Apr 23, 2003 (9:50 am)
You can run a little bit of gasoline in a diesel engine. The Russians did this to great effect in World War II to start very cold and very gooey tank engines. I'd imagine no more than a few percent gasoline, and only in an emergency, such as if you have to launch a 1,000 tank offensive at work or something.
#14 of 17 yeah, and the State depends on it
Apr 23, 2003 (10:08 am)
it's not a recommended antigel trick, however, at least not with the non-diesels that GM converted from a 350 gas-engine block, and not with the 6.2 Liter DDA we had in an old suburban. used to be they'd recommend adding a quart of diesel to a clattering gas engine as a top-lube, too.
part of it is fear of lawsuits, I suspect -- somebody who thinks, "one part good, so two parts must be better," is going to blow the heads off his tar-burner and get mad instead of get smart.
Apr 23, 2003 (10:48 am)
I actually remember reading in the Mercedes service manual that it was okay to do this, but it's probably not in the manuals for new cars, for the reasons you've stated.
In Alaska, the solution was to just leave your truck running all night while you slept. At 40 below, not a bad idea.
#16 of 17 Reply to #13
Apr 23, 2003 (7:40 pm)
German WW II tanks had gasoline engines, so that they were easier to start in cold weather. On the other hand, the fuel economy was terrible and when hit, they would burn quickly and fuel tanks would explode. Some statistics I read about the Tiger III 12 Cylinder Maybach engine - the fuel mileage was something like 0.5 miles per gallon.

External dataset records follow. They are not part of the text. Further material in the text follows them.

DFT results

compound  symmetry  case  method  remark  result
HfTiO4  P21  (100) surface, 4.9 Å film  DFT (PBE)  -  E_vac − E_VBM 7.37 eV
Si2CGe  P3m1  H_i^{0} center, 32-atom cell, μi = μi(pure element)  r2SCAN meta-GGA  -  defect formation energy 1.04 eV
TiGeSi  F222  Zn_Ge center, site fraction 1/12  DFT-LDA  doubtful: it includes the strain energy of another functional's geometry  substitution energy E_sub 0.73 eV
(111) L12 ZrIr3 surface  -  film thickness 6.9 Å  DFT (PBE)  -  workfunction 4.82 eV
rock-salt HfN  Fm-3m  (001) surface, 11.3 Å film  DFT (PBE)  -  specific surface energy 1.42 J/m^2
SnPbSe2  P4/mmm  -  DFT (PBEsol)  -  a-axis length 4.264 Å; c-axis lattice parameter 6.039 Å; density 7.316 g/cm3; ⟨dNN⟩ 3.015 Å; mean interatomic distance between selenium and its 6 nearest neighbouring atoms 3.017 Å
(11-20) ordered Ga0.5Al0.5N surface  P3m1  film thickness 6.3 Å  PET-OMAD-S (machine-learned potential)  -  specific surface energy 2.06 J/m^2
Na2CaOF2  P4/mmm  K_Ca center, (001) biaxial strain ε∥ = +1% (ordered-cell indexing), 1 of 4 sublattice sites  PBE+D3(BJ)  -  largest on-site spin moment 0.384 Bohr magnetons
(11-20) SnSi5 surface  P3m1  8.0 Å thick hydrogen-passivated film  PW91  -  conduction band minimum below the vacuum level 3.56 eV
TiCrC2  R-3m  Mo_Cr center, site fraction 1/7  rev-vdW-DF2  -  DOS within ~0.4 eV of EF 0.523 states/eV per atom
InSn  Pm-3m  -  DFT (PBE)  doubtful  DOS within ~0.4 eV of EF 0.570 states/eV per atom; ΔH_mix from the Im-3m end members In and Sn 12.75 meV/atom
ordered Hf0.5Zr0.5Se2  -  2D sheet  GLLB-SC  -  calculated VBM–CBM gap 1.11 eV
HfZrSnSe6  P312  2D sheet, 1-layer  DFT (PBE)  doubtful: the gap is so narrow that the bands may be crossed or inverted  calculated VBM–CBM gap 0.13 eV
K5Cl3Br2  R-3m  (11-20) surface, 4.5 Å film  AM05  doubtful: it includes the strain energy of another functional's geometry  specific surface energy 0.21 J/m^2
(100) ordered ZnS0.8Te0.2 surface  I-4m2  film thickness 7.8 Å  DFT (PBEsol)  -  conduction band minimum below the vacuum level 3.64 eV
Zr4CP4  I4/mmm  (100) surface, 6.9 Å film  r2SCAN meta-GGA  -  workfunction 4.08 eV
In2SeS  P63mc  sheet, 1 layer  PBE+D3(BJ)  doubtful  conduction band minimum below the vacuum level 4.54 eV
(010) ordered Si0.5Ge0.5 surface  Cm  6.0 Å thick hydrogen-passivated film  DFT (PBE)  -  slab thickness between the outermost non-H nuclei 3.951 Å; minimum interatomic distance excluding H atoms 2.356 Å
(0001) D024 HfPd3 surface  P6_3/mmc  film thickness 20.9 Å  DFT (PBEsol)  -  calculated VBM–CBM gap 0.00 eV
Al3SbAs2  P3m1  (11-20) surface, 8.3 Å film  HSE06@PBE  -  calculated min. direct gap 1.833 eV
YScTa2Ga4As4  C222  neutral Ta vacancy, 24-atom cell, from the pure elements  DFT (PBEsol)  -  defect formation energy 1.95 eV
SnPtSe4  -  V_Sn^{0} center in a sheet, biaxial strain ε∥ = -2%, cell size 36 atoms, pure-element references  DFT (PBEsol)  -  defect formation energy 4.13 eV
Al3GaP2As2  Pm  -  vdW-DF  -  E_form -0.62 eV atom⁻¹
In2Ga2P3As  Pmm2  V_As^{0} center, 32-atom cell, μi = μi(pure element)  DFT (PBE)  doubtful: it includes the strain energy of another functional's geometry  defect formation energy 2.15 eV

One favorite trick to start diesel truck engines in cold weather was to build a fire under the engine oil pan to heat the oil first. The winter of 1942 in Russia was so severe that oil froze in the oil sumps of many vehicles overnight.
Apr 23, 2003 (8:34 pm)
Some tanks get 5 gallons a mile, so that's not too bad for a V-12 gasoline tank. I think Italian tanks got great gas mileage but you could poke your finger through them, so it was a trade off.